- _GIVEN PASSAGE_
Some organisations could ban fair competition in the race, said Tse, though he refused to say whether he was referring to the liaison office.

He said the office had shown concerns on the matter.

The independent said if his colleagues didn’t address his ­worries he would “be less active, and more resistant”, an apparent threat that he might go along with the bloc’s consensus less readily.

Tien said: “Directly elected lawmakers [enjoy support] across social classes, and they are under tremendous pressure to be ­impartial.”

But the New People’s Party legislator said he wouldn’t run if there was more than one pro­establishment candidate in the race. Leung had turned down an invitation to be on the same show.

At Wednesday’s meeting the democratic caucus – an official name for which has yet to be agreed – also finalised the candidates for the No 2 and No 3 ­positions in Legco.

The Civic Party’s Dennis Kwok will run to lead the House ­Committee, and Professional Commons’ Kenneth Leung to lead the Finance Committee.

Of the camp’s 30 lawmakers, 27 had agreed to go to the ­meeting, and 21 showed up.

The three who declined the ­invitation were localists Sixtus “Baggio” Leung Chung-hang and Yau Wai-ching – both of Youngspiration – and Civic Passion’s Cheng Chung-tai.

- _THE PROBLEM_
In one to three sentences, explain why the Legco passage treats the independent's words "be less active, and more resistant" as an apparent threat.

- _DATASET CONTENT_
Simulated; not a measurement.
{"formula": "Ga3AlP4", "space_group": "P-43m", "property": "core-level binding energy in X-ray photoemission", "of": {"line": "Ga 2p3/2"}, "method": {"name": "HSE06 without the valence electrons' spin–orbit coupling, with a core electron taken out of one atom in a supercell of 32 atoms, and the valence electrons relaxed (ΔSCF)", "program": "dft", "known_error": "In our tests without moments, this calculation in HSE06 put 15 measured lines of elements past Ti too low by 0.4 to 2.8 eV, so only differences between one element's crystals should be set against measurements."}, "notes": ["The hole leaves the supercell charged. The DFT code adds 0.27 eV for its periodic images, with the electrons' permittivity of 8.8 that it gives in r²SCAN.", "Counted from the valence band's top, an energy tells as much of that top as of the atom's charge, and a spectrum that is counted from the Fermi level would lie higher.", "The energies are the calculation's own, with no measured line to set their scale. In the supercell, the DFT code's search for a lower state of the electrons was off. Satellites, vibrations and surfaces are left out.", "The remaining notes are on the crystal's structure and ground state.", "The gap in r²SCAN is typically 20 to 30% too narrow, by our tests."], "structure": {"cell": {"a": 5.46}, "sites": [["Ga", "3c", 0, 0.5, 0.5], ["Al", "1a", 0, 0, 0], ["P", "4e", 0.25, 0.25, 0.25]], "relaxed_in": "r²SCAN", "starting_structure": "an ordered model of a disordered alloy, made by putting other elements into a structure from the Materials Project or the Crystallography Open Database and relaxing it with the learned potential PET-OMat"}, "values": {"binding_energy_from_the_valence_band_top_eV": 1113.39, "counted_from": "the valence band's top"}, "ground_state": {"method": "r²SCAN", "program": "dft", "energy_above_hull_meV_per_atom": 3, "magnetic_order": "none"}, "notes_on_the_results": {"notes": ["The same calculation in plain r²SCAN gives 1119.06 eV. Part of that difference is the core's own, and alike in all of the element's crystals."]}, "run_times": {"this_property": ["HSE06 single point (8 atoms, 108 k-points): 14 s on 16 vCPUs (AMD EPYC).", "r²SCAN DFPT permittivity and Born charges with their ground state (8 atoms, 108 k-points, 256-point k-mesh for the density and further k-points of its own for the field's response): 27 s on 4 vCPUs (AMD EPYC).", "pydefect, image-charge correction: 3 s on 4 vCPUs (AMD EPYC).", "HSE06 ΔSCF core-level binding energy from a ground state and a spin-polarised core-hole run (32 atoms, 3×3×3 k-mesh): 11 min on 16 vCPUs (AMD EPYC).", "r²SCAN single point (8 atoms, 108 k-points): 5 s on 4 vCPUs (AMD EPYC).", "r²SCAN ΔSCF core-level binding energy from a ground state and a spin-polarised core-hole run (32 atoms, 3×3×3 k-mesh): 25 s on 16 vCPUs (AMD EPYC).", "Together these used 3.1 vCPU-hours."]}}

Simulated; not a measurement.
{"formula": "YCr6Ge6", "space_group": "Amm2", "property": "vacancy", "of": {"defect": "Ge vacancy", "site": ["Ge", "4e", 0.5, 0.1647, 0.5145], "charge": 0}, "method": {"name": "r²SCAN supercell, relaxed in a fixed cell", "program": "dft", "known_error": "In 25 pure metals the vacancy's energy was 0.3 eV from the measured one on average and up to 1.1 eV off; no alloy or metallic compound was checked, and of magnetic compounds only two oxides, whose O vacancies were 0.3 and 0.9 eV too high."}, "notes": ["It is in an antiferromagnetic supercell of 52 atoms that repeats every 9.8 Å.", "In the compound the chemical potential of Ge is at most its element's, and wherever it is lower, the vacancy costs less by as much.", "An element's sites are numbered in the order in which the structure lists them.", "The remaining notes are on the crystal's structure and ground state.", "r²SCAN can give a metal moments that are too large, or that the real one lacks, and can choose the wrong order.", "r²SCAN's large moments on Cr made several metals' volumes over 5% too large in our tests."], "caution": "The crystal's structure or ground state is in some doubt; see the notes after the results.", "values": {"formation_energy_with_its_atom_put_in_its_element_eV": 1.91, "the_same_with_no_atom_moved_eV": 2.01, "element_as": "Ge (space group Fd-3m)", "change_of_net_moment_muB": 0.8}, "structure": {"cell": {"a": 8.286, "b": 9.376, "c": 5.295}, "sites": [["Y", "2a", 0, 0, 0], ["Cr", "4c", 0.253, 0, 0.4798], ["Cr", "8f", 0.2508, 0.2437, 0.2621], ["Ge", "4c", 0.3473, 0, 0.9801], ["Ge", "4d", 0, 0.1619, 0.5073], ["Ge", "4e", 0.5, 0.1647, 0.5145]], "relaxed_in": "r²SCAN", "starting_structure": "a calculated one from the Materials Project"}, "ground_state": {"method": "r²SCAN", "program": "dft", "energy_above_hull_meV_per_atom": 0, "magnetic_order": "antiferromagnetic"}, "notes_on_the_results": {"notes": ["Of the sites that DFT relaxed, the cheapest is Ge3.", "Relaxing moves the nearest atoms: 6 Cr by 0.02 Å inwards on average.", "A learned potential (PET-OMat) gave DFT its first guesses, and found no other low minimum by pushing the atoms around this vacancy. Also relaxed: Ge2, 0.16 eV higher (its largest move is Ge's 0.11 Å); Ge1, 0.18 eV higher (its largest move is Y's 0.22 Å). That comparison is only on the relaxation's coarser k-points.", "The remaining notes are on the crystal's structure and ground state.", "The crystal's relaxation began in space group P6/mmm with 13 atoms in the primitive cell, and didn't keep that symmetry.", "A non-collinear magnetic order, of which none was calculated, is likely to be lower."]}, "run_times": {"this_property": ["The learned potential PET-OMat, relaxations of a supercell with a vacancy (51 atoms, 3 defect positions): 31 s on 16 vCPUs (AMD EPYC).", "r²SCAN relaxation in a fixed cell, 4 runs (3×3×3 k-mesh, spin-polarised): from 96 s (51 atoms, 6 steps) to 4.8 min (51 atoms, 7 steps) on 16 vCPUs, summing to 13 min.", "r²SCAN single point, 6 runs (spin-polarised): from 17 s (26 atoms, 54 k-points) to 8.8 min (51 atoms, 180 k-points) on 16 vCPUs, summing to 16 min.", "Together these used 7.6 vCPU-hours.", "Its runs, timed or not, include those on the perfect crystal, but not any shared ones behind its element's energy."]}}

- _RESPONSE FOR THIS EXERCISE_
The words suggested that the independent might go along with the bloc's consensus less readily. This would follow if the independent's colleagues did not address the worries raised.